Show HN: Git bayesect – Bayesian Git bisection for non-deterministic bugs

(github.com)

135 points | by hauntsaninja 4 days ago

6 comments

hauntsaninja 4 days ago
git bisect works great for tracking down regressions, but relies on the bug presenting deterministically. But what if the bug is non-deterministic? Or worse, your behaviour was always non-deterministic, but something has changed, e.g. your tests went from somewhat flaky to very flaky.
In addition to the repo linked in the title, I also wrote up a little bit of the math behind it here: https://hauntsaninja.github.io/git_bayesect.html
[-]
- ajb 51 minutes ago
  Nice! I implemented a similar thing a while back: https://github.com/Ealdwulf/BBChop
  I'm going to have to check out how you got linear time with Shannon entropy, because I used Renyi entropy to do that, to make the algebra easier.

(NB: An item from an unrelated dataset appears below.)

[5.22, 5.93, 16.6], [3.56, 2.69, 16.63], [5.99, 3.79, 16.63], [2.38, 7.8, 17.24], [5.77, 1.24, 17.32], [3.21, 5.69, 17.48], [1.16, 3.86, 17.74], [6.56, 8.31, 17.9], [2.0, 1.74, 17.98], [6.33, 5.76, 18.59], [0.82, 6.86, 18.59], [7.1, 3.62, 18.62], [3.01, 9.44, 18.7], [7.19, 7.12, 18.83], [0.16, 1.64, 19.19], [2.22, 5.19, 19.39], [6.28, 0.44, 19.44], [5.43, 2.58, 19.75], [2.73, 2.71, 19.91], [3.15, 7.2, 20.1], [3.04, 8.83, 20.2], [6.87, 7.67, 20.35], [0.33, 4.26, 20.46], [4.17, 3.11, 20.61], [4.06, 4.73, 20.71], [4.47, 9.22, 20.9], [1.77, 9.35, 21.06], [1.03, 1.95, 21.37], [4.98, 6.75, 21.42], [7.15, 0.74, 21.62], [0.01, 4.81, 21.98], [4.19, 2.49, 22.11], [0.1, 8.31, 22.19], [6.39, 5.07, 22.22], [0.87, 6.17, 22.22], [5.31, 0.65, 22.83], [0.65, 3.63, 22.91], [6.04, 8.07, 23.07], [3.92, 6.27, 23.31], [1.56, 1.1, 23.48], [4.81, 4.17, 23.51], [1.23, 8.1, 24.15], [3.66, 9.26, 24.22], [1.97, 5.98, 24.25], [5.83, 2.31, 24.3], [2.08, 9.46, 24.41], [3.05, 4.03, 24.8], [5.06, 7.62, 25.05], [1.27, 2.77, 24.98], [0.36, 4.83, 25.63], [5.59, 5.29, 25.31], [6.26, 0.03, 25.58], [6.02, 1.63, 25.76], [1.82, 0.43, 25.93], [3.06, 6.6, 26.11], [6.94, 5.48, 26.25], [7.05, 7.1, 26.37], [7.49, 2.06, 26.33], [4.81, 2.08, 26.75], [4.04, 4.3, 26.91], [-0.09, 9.05, 27.07], [2.24, 3.03, 27.17], [3.17, 7.32, 27.58], [6.48, 4.65, 27.56], [3.12, 0.91, 27.73], [1.85, 8.1, 28.2], [4.25, 8.5, 27.33], [0.26, 3.24, 28.02], [3.57, 5.98, 28.45], [0.82, 1.05, 28.48], [3.44, 2.61, 41.35], [3.46, 1.04, 39.25], [3.44, 2.63, 37.06], [3.44, 1.03, 34.85], [3.43, 2.62, 32.74], [3.5, 1.08, 30.64], [3.38, 7.38, 41.35], [3.41, 5.81, 39.25], [3.39, 7.4, 37.06], [3.4, 5.82, 34.85], [3.37, 7.38, 32.64], [3.42, 5.8, 30.52], [2.14, 0.22, 41.35], [2.05, 8.2, 39.25], [2.14, 0.24, 37.06], [2.05, 8.2, 34.84], [2.13, 0.22, 32.66], [2.02, 8.18, 30.51], [0.79, 2.61, 41.35], [0.81, 1.04, 39.25], [0.79, 2.63, 37.06], [0.81, 1.03, 34.84], [0.79, 2.6, 32.69], [0.81, 1.04, 30.5], [2.08, 5.0, 41.35], [2.11, 3.43, 39.25], [2.09, 5.01, 37.06], [2.1, 3.43, 34.86], [2.08, 5.0, 32.69], [2.12, 3.45, 30.63], [0.73, 7.38, 41.35], [0.76, 5.81, 39.25], [0.74, 7.4, 37.06], [0.76, 5.82, 34.86], [0.73, 7.39, 32.69], [0.74, 5.79, 30.62], [7.44, 0.22, 41.35], [7.35, 8.2, 39.25], [7.44, 0.24, 37.06], [7.35, 8.2, 34.85], [7.44, 0.22, 32.68], [7.3, 8.17, 30.59], [6.08, 2.61, 41.35], [6.11, 1.04, 39.25], [6.09, 2.63, 37.06], [6.11, 1.03, 34.86], [6.07, 2.61, 32.75], [6.09, 1.05, 30.6], [7.38, 5.0, 41.35], [7.41, 3.43, 39.25], [7.39, 5.01, 37.06], [7.4, 3.43, 34.86], [7.39, 5.03, 32.7], [7.35, 3.45, 30.7], [6.03, 7.38, 41.35], [6.05, 5.81, 39.25], [6.04, 7.4, 37.06], [6.04, 5.82, 34.86], [6.02, 7.39, 32.67], [6.09, 5.79, 30.61], [4.79, 0.22, 41.35], [4.7, 8.2, 39.25], [4.79, 0.24, 37.06], [4.69, 8.19, 34.84], [4.79, 0.22, 32.69], [4.72, 8.27, 30.6], [4.73, 5.0, 41.35], [4.76, 3.43, 39.25], [4.74, 5.01, 37.06], [4.75, 3.44, 34.87], [4.72, 4.99, 32.68], [4.75, 3.37, 30.6]], "largest_force_eV_per_A": 0.041}, "notes_on_the_results": {"warnings": ["Y₂SiO₅'s bare levels, and so the dipole, are those of its partly filled plane, and may be far from a real surface's. So may the line-up, where the crystals hardly bond."]}, "run_times": ["structure search with the learned potential PET-MAD and D3 (200 atoms): 508 s on 16 vCPUs (AMD EPYC).", "r²SCAN+rVV10 potentials and edges of a bulk crystal in our DFT code (32 atoms): 22 s on 16 vCPUs (Intel Xeon).", "HSE06 band edges of a bulk crystal in our DFT code (32 atoms): 7 s on 60 vCPUs (AMD EPYC).", "r²SCAN+rVV10 relaxation of a slab in our DFT code, 3 runs (72 to 200 atoms): 72 to 672 s each on 16 vCPUs (AMD EPYC, Intel Xeon).", "r²SCAN+rVV10 single point of a slab in our DFT code (200 atoms): 553 s on 60 vCPUs (Intel Xeon).", "r²SCAN+rVV10 single point of a slab in our DFT code, 2 runs (72 to 128 atoms): 75 to 108 s each on 16 vCPUs (AMD EPYC)."]}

  It's also possible to do it over the DAG, rather than a linear history - although that makes the code a lot more complicated. Unfortunately there doesn't seem to be a linear time cumulative sum algorithm over dags, so it's super linear in some cases.
- Myrmornis 2 hours ago
  This is really cool! Is there an alternative way of thinking about it involving a hidden markov model, looking for a change in value of an unknown latent P(fail)? Or does your approach end up being similar to whatever the appropriate Bayesian approach to the HMM would be?
supermdguy 3 days ago
Okay this is really fun and mathematically satisfying. Could even be useful for tough bugs that are technically deterministic, but you might not have precise reproduction steps.

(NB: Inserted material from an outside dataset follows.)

and 3.09 Å. From it, that site's other neighbours are 2 S at 3.14 and 3.19 Å."}], "run_times": ["r²SCAN+rVV10 single point in our DFT code (48 atoms): 16 s on 4 vCPUs (AMD EPYC).", "r²SCAN+rVV10 rough relaxations of the search, up to eight in turn, in our DFT code, 17 runs (48 atoms): 38 to 876 s each on 4 vCPUs (AMD EPYC, Intel Xeon).", "relaxations with a learned potential, and not DFT (48 atoms): 3 s on one shared H100.", "relaxations with the learned potential PET-MAD, and not DFT (48 atoms): 123 s on 16 vCPUs (AMD EPYC).", "r²SCAN+rVV10 single point in our DFT code, 7 runs (108 atoms): 25 to 127 s each on 16 vCPUs (AMD EPYC, Intel Xeon).", "r²SCAN+rVV10 relaxation in our DFT code, 16 runs (108 atoms): 49 to 155 s each on 16 vCPUs (AMD EPYC, Intel Xeon).", "HSE06 single point in our DFT code (108 atoms): 13 s on one H200.", "HSE06 relaxation in our DFT code, 5 runs (108 atoms): 220 to 453 s each on 16 vCPUs (AMD EPYC).", "HSE06 relaxation in our DFT code (108 atoms): 17 s on one H100.", "HSE06 relaxation in our DFT code, 9 runs (108 atoms): 14 to 21 s each on one H200.", "HSE06 search for a lower electronic state in our DFT code, 5 runs (108 atoms): 27 to 48 s each on one H200.", "HSE06 search for a lower electronic state in our DFT code, 3 runs (108 atoms): 1,163 to 2,298 s each on 16 vCPUs (AMD EPYC 9755, Intel Xeon).", "r²SCAN+rVV10 search for a lower electronic state in our DFT code, 7 runs (108 atoms): 160 to 332 s each on 16 vCPUs (AMD EPYC).", "screened hybrid single point in our DFT code (108 atoms): 22 s on one H200.", "screened hybrid single point with a search for a lower electronic state in our DFT code, 5 runs (108 atoms): 40 to 75 s each on one H200.", "rev-vdW-DF2 single point in our DFT code (108 atoms): 21 s on 16 vCPUs (AMD EPYC).", "rev-vdW-DF2 relaxation with a search for a lower electronic state in our DFT code, 5 runs (108 atoms): 65 to 201 s each on 16 vCPUs (AMD EPYC).", "r²SCAN+rVV10 spin–orbit single point in our DFT code (108 atoms): 10 s on one H200.", "r²SCAN+rVV10 spin–orbit single point with a search for a lower electronic state in our DFT code, 2 runs (108 atoms): 17 to 31 s each on one H100.", "r²SCAN+rVV10 spin–orbit single point with a search for a lower electronic state in our DFT code, 3 runs (108 atoms): 18 to 40 s each on one H200."]}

Does it support running a test multiple times to get a probability for a single commit instead of just pass/fail? I guess you’d also need to take into account the number of trials to update the Beta properly.
[-]
- hauntsaninja 3 days ago
  Yay, I had fun with it too!
  IIUC the way you'd do that right now is just repeatedly recording the individual observations on a single commit, which effectively gives it a probability + the number of trials to do the Beta update. I don't yet have a CLI entrypoint to record a batch observation of (probability, num_trials), but it would be easy to add one
  But ofc part of the magic is that git_bayesect's commit selection tells you how to be maximally sample efficient, so you'd only want to do a batch record if your test has high constant overhead
  [-]
  - __s 1 hour ago
    recompiling can be high constant overhead
    [-]
    - ajb 43 minutes ago
      In theory, the algorithm could deal with that by choosing the commit at each step, which gives the best expected information gain; divided by expected test time. In most cases it would be more efficient just to cache the compiled output though.
      [-]
      - sfink 2 minutes ago
        This doesn't sound quite right, but I'm not sure why.

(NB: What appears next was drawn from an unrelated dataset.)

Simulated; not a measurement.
{"material": "amorphous La₀.₇B₀.₃O₁.₀₉N₀.₂₇ on 4H-SiC", "family": "amorphous insulators on GaN and silicon carbide", "design": {"channel": "4H-SiC", "host": "La", "guest": "B", "share": 0.3, "nitrogen": 0.2}, "what": "one periodic stack of amorphous La₀.₇B₀.₃O₁.₀₉N₀.₂₇ and 4H-SiC(0001), with two interfaces", "formula": "La28B12C120H24N12O54Si120", "method": "Quenched from the melt with the learned potential PET-MAD, and partly relaxed in r²SCAN with the channel's inner planes held. The barriers use this stack's line-up, HSE06 edges for the channel, and dielectric-dependent PBE0 edges for the vibrating glass. The channel is two mirrored halves, whose backs are capped with hydrogen and face each other across a gap.", "check_against_measurements": {"summary": "Barriers for holes were compared with 18 photoemission values from three groups, mostly of simple oxides on GaN. A change of insulator within one group's values was 0.63 eV off, against 1.03 eV for predicting no change, but among the metal oxides alone it was hardly better than predicting no change. Barriers for electrons failed the same check (1.6 eV off, no better than no change), and oxynitrides, the interface's own dipole and the other properties are unchecked.", "properties": {"barrier for holes": {"bar": "missed, with an error in a change of 0.63 eV, where 0.5 was allowed and predicting no change gives 1.03", "least_change_taken_as_resolved": "0.65 eV"}}, "failed": {"barrier for electrons": "an error in a change of 1.63 eV, against a bar of 0.50 and 1.60 for predicting no change"}}, "known_limit": "Against 12 measured cases on GaN and SiC, ten of this method's conduction edges were within about 0.8 eV, as often high as low. MgO's was about 3 eV too low, and that of an oxide of Al and Ti 1.5 eV too high. So a change in the barrier for electrons between insulators was no better than predicting none.", "caveats": ["By our own rule, a cell is partly crystallised if its cations' strongest Bragg peak is over half a perfect crystal's. Glassy ones have 0.15 to 0.4 of it, and some lie between.", "The hybrid's gaps of these glasses can miss those of real films by about 2 eV either way. Silica's is 9.9 eV against a measured 8.9 (Afanas'ev and Stesmans, 2000), and MgO's barriers on GaN are 2.3 eV for holes and 0.1 for electrons, against a measured 1.2 and 2.8 (Supardan and colleagues, 2019)."], "quench_ps": 13.8, "partly_crystallised": false, "strongest_bragg_peak_of_the_cations": 0.334, "barriers_ev": {"electrons": -0.325, "holes": 1.586}, "r2scan_gap_at_one_k_point_ev": 1.905, "largest_force_left_ev_angstrom": 0.065, "structure_from_learned_potential": {"lattice_angstrom": [[9.228, 5.328, 0.0], [-9.228, 5.328, 0.0], [0.0, 0.0, 47.411]], "sites_fractional": [["Si", 0.0067, 0.5036, 0.5787], ["Si", 0.1619, 0.829, 0.5779], ["Si", 0.9784, 0.9781, 0.5753], ["Si", 0.1662, 0.3319, 0.5789], ["Si", 0.34, 0.6691, 0.5803], ["Si", 0.3274, 0.1604, 0.5801], ["Si", 0.5021, 0.5044, 0.5768], ["Si", 0.6885, 0.8352, 0.5747], ["Si", 0.5048, 0.0019, 0.581], ["Si", 0.6684, 0.3396, 0.5832], ["Si", 0.8332, 0.6882, 0.5762], ["Si", 0.8356, 0.1681, 0.5786], ["C", 0.173, 0.6687, 0.5652], ["C", 0.3344, 0.9975, 0.5665], ["C", 0.1583, 0.1578, 0.5669], ["C", 0.3324, 0.4995, 0.5652], ["C", 0.5105, 0.8359, 0.5673], ["C", 0.4971, 0.3311, 0.5669], ["C", 0.663, 0.6624, 0.561], ["C", 0.8346, 0.0081, 0.5615], ["C", 0.6685, 0.1718, 0.567], ["C", 0.8355, 0.5092, 0.5682], ["C", 0.0045, 0.8328, 0.5615], ["C", 0.0009, 0.3344, 0.5651], ["Si", 0.168, 0.6668, 0.5253], ["Si", 0.3339, 0.9999, 0.5258], ["Si", 0.1649, 0.1648, 0.5256], ["Si", 0.3327, 0.5001, 0.5253], ["Si", 0.5019, 0.8339, 0.5258], ["Si", 0.4997, 0.3323, 0.526], ["Si", 0.6658, 0.6655, 0.5229], ["Si", 0.8335, 0.002, 0.5232], ["Si", 0.6666, 0.1679, 0.5262], ["Si", 0.8332, 0.5016, 0.5262], ["Si", 0.001, 0.8331, 0.5232], ["Si", 0.0001, 0.3335, 0.5252], ["C", 0.1667, 0.5, 0.5117], ["C", 0.3333, 0.8333, 0.5117], ["C", 0.1667, 1.0, 0.5117], ["C", 0.3333, 0.3333, 0.5117], ["C", 0.5, 0.6667, 0.5117], ["C", 0.5, 0.1667, 0.5117], ["C", 0.6667, 0.5, 0.5117], ["C", 0.8333, 0.8333, 0.5117], ["C", 0.6667, 1.0, 0.5117], ["C", 0.8333, 0.3333, 0.5117], ["C", 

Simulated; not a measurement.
{"material": "amorphous Hf₀.₈B₀.₂O₁.₉ on GaN", "family": "amorphous insulators on GaN and silicon carbide", "design": {"channel": "GaN", "host": "Hf", "guest": "B", "share": 0.2, "nitrogen": 0}, "what": "one periodic stack of amorphous Hf₀.₈B₀.₂O₁.₉ and GaN(0001), with two interfaces", "formula": "Ga120Hf32B8H18N120O85", "method": "Quenched from the melt with the learned potential PET-MAD, and partly relaxed in r²SCAN with the channel's inner planes held. The barriers use this stack's line-up, HSE06 edges for the channel, and dielectric-dependent PBE0 edges for the vibrating glass. The channel is two mirrored halves, whose backs are capped with hydrogen and face each other across a gap.", "check_against_measurements": {"summary": "Barriers for holes were compared with 18 photoemission values from three groups, mostly of simple oxides on GaN. A change of insulator within one group's values was 0.63 eV off, against 1.03 eV for predicting no change, but among the metal oxides alone it was hardly better than predicting no change. Barriers for electrons failed the same check (1.6 eV off, no better than no change), and oxynitrides, the interface's own dipole and the other properties are unchecked.", "properties": {"barrier for holes": {"bar": "missed, with an error in a change of 0.63 eV, where 0.5 was allowed and predicting no change gives 1.03", "least_change_taken_as_resolved": "0.65 eV"}}, "failed": {"barrier for electrons": "an error in a change of 1.63 eV, against a bar of 0.50 and 1.60 for predicting no change"}}, "known_limit": "Against 12 measured cases on GaN and SiC, ten of this method's conduction edges were within about 0.8 eV, as often high as low. MgO's was about 3 eV too low, and that of an oxide of Al and Ti 1.5 eV too high. So a change in the barrier for electrons between insulators was no better than predicting none.", "caveats": ["By our own rule, a cell is partly crystallised if its cations' strongest Bragg peak is over half a perfect crystal's. Glassy ones have 0.15 to 0.4 of it, and some lie between.", "The hybrid's gaps of these glasses can miss those of real films by about 2 eV either way. Silica's is 9.9 eV against a measured 8.9 (Afanas'ev and Stesmans, 2000), and MgO's barriers on GaN are 2.3 eV for holes and 0.1 for electrons, against a measured 1.2 and 2.8 (Supardan and colleagues, 2019)."], "against_photoemission": "This very pair wasn't compared. In the check's HfO₂ on GaN, the barrier for holes is 0.31 eV above the median of 2 series of measurements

        Perhaps: a reasonable objective would be to say that for N bits of information, I would like to pick the test schedule that requires the least total elapsed time. If you have two candidate commits and a slow recompile time, it seems like your algorithm would do many repeats of commit A until the gain in information per run drops below the expected gain from B divided by the recompile time, then it would do many repeats of B, then go back to A, etc. So there are long runs, but you're still switching back and forth. You would get the same number of bits by doing the same number of test runs for each commit, but batching all of the A runs before all of the B runs.
        Then again: you wouldn't know how many times to run each in advance, and "run A an infinite number of times, then run B an infinite number of times" is clearly not a winning strategy. Even with a fixed N, I don't think you could figure it out without knowing the results of the runs in advance. So perhaps your algorithm is optimal?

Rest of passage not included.